▸ **ACTIVITY**
Look through the listing below and write out exactly the lines from the line with "Ir₄NbMg₃ in I4₁/amd, no." to the line with "for YRhPtAu (Pmmm)?", both included, and no others.

▸ **DATA SHOWN**
DFT results

compound, space group, system, method, result
antifluorite Li2Se, Fm-3m, -2% uniaxial strain along [111], DFT-PBE, strain energy 1.639 meV per atom; uniaxial tensile stress (negative in compression) -1.352 GPa
KTaO3, Pm-3m, +1% biaxial strain in the (001) plane, PW91, strain energy 3.493 meV per atom; ⟨σ_∥⟩ (tension positive) 4.423 GPa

C49 zirconium disilicide, under biaxial strain of +1% in the (010) plane | GGA-PBEsol | density of states within about 0.2 eV of the Fermi level: 0.232 states/eV per atom | energy relative to the unstrained cell: 3.054 meV/atom | mean in-plane stress, positive in tension: 2.959 GPa
Ag₄CuPd₅ in P4/mmm, no. 123 | SG4 (remark: doubtful: it includes the strain energy of another functional's geometry) | formation energy: -0.03 eV per atom
AlAg₃Co₄ in Cm, no. 8 | EAM (force field) | volume: 14.1 Å³ per atom
Ir₄NbMg₃ in I4₁/amd, no. 141 | HSE (remark: doubtful: it includes the strain energy of another functional's geometry) | formation energy: -0.63 eV per atom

Computed values

| Crystal | Symmetry | System | Functional | Remark | Result |
|---|---|---|---|---|---|
| FeGaMn | #107 | Ni substituting for Fe, Ni doping level: 11.1% | GGA-PBEsol | doubtful | a 2.618 Å; c lattice constant 9.976 Å; doped-site bond distance d_avg, averaged over the 12 nearest neighbours 2.509 Å; relative change in volume per atom 0.993 % |
| LiSe2TlZn | #156 | - | r2SCAN+rVV10 | - | a 4.138 Å; c lattice constant 7.907 Å |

Simulation summary

Q: What does LDA give for GaAl2Sb3 (P3m1)?
A: The formation energy is -0.14 eV/atom.

Q: What does N12 give for AuSn2Bi3 (Cc) (remark: doubtful: it includes the strain energy of another functional's geometry)?
A: The formation energy is 0.12 eV/atom.

Task: estimate the LDA result for InGa3TeSe3 (Cm).
Answer: formation energy -0.44 eV/atom

Task: estimate the r2SCAN+SOC result for ZrTiPd2Cu2In2 (P-4m2).
Answer: formation energy -0.47 eV/atom

Q: What does LDA give for TiRhAl2 (P4/mmm)?
A: The formation energy is -0.74 eV/atom.

Task: estimate the PBEsol result for BaZnSi2N4 (I-4).
Answer: formation energy -0.81 eV/atom

Task: estimate the r2SCAN result for ScCu4Sn (F-43m).
Answer: formation energy -0.21 eV/atom

Task: estimate the WC result for NaLaAuBi (F-43m).
Answer: formation energy -0.65 eV/atom

Task: estimate the LDA result for CsKSe (P4/nmm).
Answer: formation energy -1.31 eV/atom

Q: What does PET-OMAD-S (machine-learned potential) give for YRhPtAu (Pmmm)?
A: The formation energy is -0.77 eV/atom.

Q: What does LDA give for In5Al2Sb7 (I-4m2) (remark: doubtful: it includes the strain energy of another functional's geometry)?
A: The formation energy is -0.09 eV/atom.

Task: estimate the LDA result for Mg3Zn3GeO8 (C2/m) (remark: doubtful: it includes the strain energy of another functional's geometry).
Answer: formation energy -2.34 eV/atom

Task: estimate the RPA@r2SCAN result for GaAsO4 (I41/amd).
Answer: formation energy -1.56 eV/atom
Measurements on GaAsO4 (P3121) find a formation enthalpy of -240.6 kcal/mol, or -1.739 eV/atom (298 K).

Task: estimate the LDA result for GaAlAsSb (P3m1).
Answer: formation energy -0.25 eV/atom

Task: estimate the LDA result for Ba2HfTaO6 (Fm-3m).
Answer: formation energy -3.58 eV/atom

Q: What does HSE06 give for AgSb3 (P4/mmm) (remark: doubtful: it relaxed to a cell whose proportions differ from the given one's by over 8%)?
A: The formation energy is 0.23 eV/atom.

Task: estimate the r2SCAN+D4 result for KO3At (R3c) (remark: doubtful: it includes the strain energy of another functional's geometry).
Answer: formation energy -1.17 eV/atom

Q: What does HSE06 give for LaAuGaAl2 (Imm2) (remark: doubtful: it includes the strain energy of another functional's geometry)?
A: The formation energy is -0.72 eV/atom.

Q: What does rev-vdW-DF2 give for Lu3GaN (Pm-3m)?
A: The formation energy is -1.06 eV/atom.

Task: estimate the r2SCAN result for MgScRuCu (F-43m).
Answer: formation energy -0.24 eV/atom

Task: estimate the r2SCAN+rVV10 result for WMoSe2S2 (P1).
Answer: formation energy -0.86 eV/atom

Q: What does MACE-MPA-0 (machine-learned potential) give for magnesium aluminium oxide spinel?
A: The formation energy is -3.13 eV/atom.
Experimentally, it has a formation enthalpy of -3.4059 eV/atom (spinel, 298 K, assessed for consistency with phase equilibria).

Q: What does PET-OMAD-S (machine-learned potential) give for Hg2Zn2Se3Te (Cm)?
A: The formation energy is -0.37 eV/atom.

Q: What does LDA give for Hf3SSe3Te2 (P3m1) (remark: doubtful: it includes the strain energy of another functional's geometry)?
A: The formation energy is -1.19 eV/atom.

Computed values

According to r2SCAN meta-GGA, rhombohedral Br2 Fr1 K1 (R-3m, No. 166) has a volume of 43.4 Å³/atom.

At the HSE06 hybrid DFT level, orthorhombic Ag1 Bi1 Na2 (Cmcm, No. 63) shows a volume of 27.8 Å³/atom.

At the GFN1-xTB (tight binding) level, Al5PAs3Sb (R3m) shows a volume of 22.3 Å³/atom.

At the DFT (PBEsol) level, trigonal lithium hexafluorobismuthate (LiBiF6) (P312, No. 149) shows a volume of 13.4 Å³/atom. Experiment gives LiBiF6 (R-3) a volume of 13.55 Å³/atom (diffraction).

At the HSE06 hybrid DFT level, rhombohedral ordered Hg0.4Zn0.6S0.4Te0.6 (R3m, No. 160) (-0.5% biaxial strain in the (10-10) plane) shows a volume of 27.5 Å³/atom.

At the HSE06 hybrid DFT level, omega-phase niobium metal shows a volume of 18.2 Å³/atom. In experiments on Nb (Im-3m), the volume is 18.56 Å³/atom (diffraction).

According to HISS, CuF3 (P6322) has a volume of 10.8 Å³/atom.

At the r2SCAN+SOC level, monoclinic ordered ZnGa0.5Al0.5 (C2/m, No. 12) shows a volume of 15.5 Å³/atom.

According to HISS, tetragonal ordered Ba0.5Ca1.5Zn (P4mm, No. 99) has a volume of 34.7 Å³/atom.

At the MACE-MPA-0 (machine-learned potential) level, V2IrCu (P4/mmm) shows a volume of 13.5 Å³/atom.

According to r2SCAN meta-GGA, orthorhombic In2 S1 Se2 (Imm2, No. 44) has a volume of 29.0 Å³/atom.

At the DFT (PBEsol) level, Na2LiSb (Fm-3m) shows a volume of 24.1 Å³/atom.

At the DFT (PBEsol) level, trigonal Al2 Ga1 Pd2 (P-3m1, No. 164) shows a volume of 15.8 Å³/atom.

At the r2SCAN meta-GGA level, cubic Rh3 Sn1 (Pm-3m, No. 221) shows a volume of 15.1 Å³/atom.

At the r2SCAN meta-GGA level, hexagonal Al1 H1 P1 Rb1 (P63mc, No. 186) (-3% biaxial strain in the (0001) plane) shows a volume of 20.9 Å³/atom.

At the rev-vdW-DF2 level, rhombohedral ordered Ga0.5Al0.5O (R-3m, No. 166) shows a volume of 10.6 Å³/atom.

▸ **RESULT**
Ir₄NbMg₃ in I4₁/amd, no. 141 | HSE (remark: doubtful: it includes the strain energy of another functional's geometry) | formation energy: -0.63 eV per atom

Computed values

| Crystal | Symmetry | System | Functional | Remark | Result |
|---|---|---|---|---|---|
| FeGaMn | #107 | Ni substituting for Fe, Ni doping level: 11.1% | GGA-PBEsol | doubtful | a 2.618 Å; c lattice constant 9.976 Å; doped-site bond distance d_avg, averaged over the 12 nearest neighbours 2.509 Å; relative change in volume per atom 0.993 % |
| LiSe2TlZn | #156 | - | r2SCAN+rVV10 | - | a 4.138 Å; c lattice constant 7.907 Å |

Simulation summary

Q: What does LDA give for GaAl2Sb3 (P3m1)?
A: The formation energy is -0.14 eV/atom.

Q: What does N12 give for AuSn2Bi3 (Cc) (remark: doubtful: it includes the strain energy of another functional's geometry)?
A: The formation energy is 0.12 eV/atom.

Task: estimate the LDA result for InGa3TeSe3 (Cm).
Answer: formation energy -0.44 eV/atom

Task: estimate the r2SCAN+SOC result for ZrTiPd2Cu2In2 (P-4m2).
Answer: formation energy -0.47 eV/atom

Q: What does LDA give for TiRhAl2 (P4/mmm)?
A: The formation energy is -0.74 eV/atom.

Task: estimate the PBEsol result for BaZnSi2N4 (I-4).
Answer: formation energy -0.81 eV/atom

Task: estimate the r2SCAN result for ScCu4Sn (F-43m).
Answer: formation energy -0.21 eV/atom

Task: estimate the WC result for NaLaAuBi (F-43m).
Answer: formation energy -0.65 eV/atom

Task: estimate the LDA result for CsKSe (P4/nmm).
Answer: formation energy -1.31 eV/atom

Q: What does PET-OMAD-S (machine-learned potential) give for YRhPtAu (Pmmm)?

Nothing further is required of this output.